Home » Blog » Employment Discrimination » Unemployment Benefit Denial to Resigning Employee Affirmed, Notwithstanding Hostile Work Environment Allegation

Unemployment Benefit Denial to Resigning Employee Affirmed, Notwithstanding Hostile Work Environment Allegation

by mjpospis on March 17, 2017

in Employment Discrimination, Employment Law, Unemployment Benefits

In Matter of Davis, No. 521825, 2017 NY Slip Op 01920, 2017 WL 1013161 (N.Y. App. Div. 3d Dept. Mar. 16, 2017), the court affirmed an Unemployment Insurance Appeal Board determination that the claimant was disqualified from receiving unemployment insurance benefits because she voluntarily left her employment without good cause.

The court summarized the facts/procedure as follows:

Claimant worked as a workforce development specialist for a construction company for a little over a year. During this time, she became dissatisfied with various aspects of her job, including the longer commute occasioned by a temporary change in her work location, the expansion of her job responsibilities and her supervisor’s criticism of her work performance. In addition, claimant had conflicts with a coworker and believed that she was the target of harassment and discrimination by her supervisor. She filed a grievance claiming that she was subject to a hostile work environment and then resigned from her position two weeks later.

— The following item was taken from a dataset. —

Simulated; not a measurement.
{"formula": "CoAs2", "space_group": "P2_1/c", "property": "surface energy and band edges", "of": {"face": "(1 0 0)", "termination": "As, with Co at 0.62 Å beneath it as cut"}, "method": {"name": "r²SCAN on a slab, with HSE06 for the band edges that are marked so", "program": "dft", "known_error": "In our tests on ten faces, ionisation energies were on average 0.4 eV off in HSE06 and 0.8 in r²SCAN, and up to 1.1 and 1.7 too low (MgO), and seven faces' affinities 0.3 and 0.4 eV off on average, and up to 0.9 and 1.2; the surface energy is untested."}, "notes": ["The slab has no spin, so any moment that Co would take up at the face is left out.", "The band edges given are the crystal's own.", "The surface stress is rough: in our test on one face of a metal, it went from 0.8 to 1.9 N/m with the mesh and the thickness.", "The cut breaks 11.5 Co–As (2.39 Å) bonds per nm², for the two new faces together.", "The slab is bare and stoichiometric. A learned potential (PET-OMat) chose its cut and starting positions, from which r²SCAN relaxed it, with its middle held. A reconstruction may have been missed."], "caution": "Some of these results are doubtful; see the notes after them.", "values": {"surface_energy_J_per_m2": 1.1, "ionisation_energy_eV": 4.9, "electron_affinity_eV": 4.67, "ionisation_energy_hse06_eV": 5.02, "electron_affinity_hse06_eV": 4.74, "work_function_eV": 5.02, "gap_at_face_eV": 0.0, "tensile_surface_stress_averaged_over_directions_N_per_m": 0.7, "outer_atoms_move_out_from_slab_middle_A": {"As": -0.15}}, "structure": {"cell": {"a": 5.886, "b": 5.847, "c": 5.937, "beta": 115.78}, "sites": [["Co", "4e", 0.2286, 0.0012, 0.2157], ["As", "4e", 0.1571, 0.1344, 0.8259], ["As", "4e", 0.3459, 0.6324, 0.1335]], "relaxed_in": "r²SCAN", "starting_structure": "a measured one from the Crystallography Open Database", "slab": {"atoms": 36, "thickness_A": 15.9, "surface_cell": {"a": 5.85, "b": 5.94, "gamma": 90.0}}}, "ground_state": {"method": "r²SCAN", "program": "dft", "energy_above_hull_meV_per_atom": 0, "magnetic_order": "none"}, "notes_on_the_results": {"notes": ["The face has states of its own at the Fermi level. Moments or a larger reconstruction could open a gap and lower the energy.", "In the slab's middle the Fermi level lies 0.1 eV under the crystal's gap. In a thick crystal, charge would pass between the face and the inside and bend the bands, so the ionisation energy and the affinity may be too low by about as much.", "The band edges in HSE06 rest on its gap for the crystal, of 0.28 eV. If this gap lies between the filled and the empty d levels of Co, HSE06 may overstate it, since in pyrite it sets such levels over 1 eV farther apart than GW does (Zhang and Jiang, 2021, Front. Chem. 9, 747972).", "HSE06 was run on a mesh that is coarse for a slab with no gap, so its band edges are less sure.", "Another cut of this face gives 1.17 J/m².", "The remaining notes are on the crystal's structure and ground state.", "In r²SCAN, a gap as narrow as this crystal's is often half the real one, or less."]}, "run_times": {"this_property": ["The learned potential PET-OMat, first guess at the structure, which DFT may not use (12 atoms): 10 s on 4 vCPUs (AMD EPYC).", "The learned potential PET-OMat, screening and relaxations of candidate slabs, 3 runs (at most 128 atoms): from 65 s (1 face) to 3.5 min (14 faces) on 16 vCPUs, summing to 5.7 min.", "r²SCAN relaxation in a fixed cell, 4 runs (24 atoms, cell with vacuum): from 59 s (16 k-points, 6 steps) to 2.1 min (49 k-points, 9 steps) on 4 vCPUs, summing to 5.6 min.", "r²SCAN relaxation in a fixed cell, 4 runs (36 atoms, cell with vacuum): from 53 s (49 k-points, 6 steps) to 1.9 min (49 k-points, 7 steps) on 16 vCPUs (Intel Xeon), summing to 5.5 min.", "r²SCAN single point, 5 runs (24 atoms, cell with vacuum): from 28 s (9 k-points) to 2.1 min (100 k-points) on 4 vCPUs, summing to 5.7 min.", "r²SCAN single point, 5 runs (cell with vacuum): from 21 s (24 atoms, 16 k-points) to 2.0 min (36 atoms, 100 k-points) on 16 vCPUs (Intel Xeon), summing to 6.1 min.", "r²SCAN single point (12 atoms, 1,300 k-points): 4 s on one H100 GPU.", "r²SCAN single point, 4 runs: from 19 s (12 atoms, 150 k-points) to 2.6 min (24 atoms, 100 k-points, cell with vacuum) on 4 vCPUs, summing to 5.6 min.", "HSE06 single point with band energies (12 atoms, 96 k-points, bands at 7 k-points): 51 s on 16 vCPUs (Intel Xeon).", "HSE06 single point with band energies (12 atoms, 96 k-points, bands at 5 k-points): 41 s on 16 vCPUs (AMD EPYC).", "r²SCAN single point with band energies, 2 runs (12 atoms, bands at 1 k-point): 11 s (96 k-points) and 12 s (5×5×5 k-mesh) on 4 vCPUs (Intel Xeon).", "r²SCAN single point with band energies (36 atoms, 25 k-points, bands at 38 k-points, cell with vacuum): 3.0 min on 16 vCPUs (Intel Xeon).", "HSE06 single point, 4 runs (24 atoms, cell with vacuum): from 87 s (9 k-points) to 3.2 min (16 k-points) on 16 vCPUs (Intel Xeon), summing to 9.2 min.", "r²SCAN relaxation in a fixed cell, 2 runs (24 atoms, cell with vacuum): 4 s (16 k-points, 5 steps) and 4 s (49 k-points, 6 steps) on one H100 GPU.", "r²SCAN relaxation in a fixed cell (24 atoms, 16 k-points, cell with vacuum, 5 steps): 55 s on 4 vCPUs (AMD EPYC 9R45).", "Together these used 9.5 vCPU-hours and 12 s of an H100.", "These runs were for 4 cuts of its faces together."]}}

In upholding the Board’s decision, the court explained:

[D]issatisfaction with one’s job responsibilities, work environment or length of commute do not constitute good cause for leaving one’s employment. Likewise, the inability to get along with a coworker or the criticism of a supervisor have also not been deemed good cause. Inasmuch as the foregoing factors contributed to claimant’s decision to resign, she is not entitled to benefits. Notably, claimant’s allegations of harassment and discrimination were refuted by testimony adduced at the hearing, and this presented a credibility issue for the Board to resolve.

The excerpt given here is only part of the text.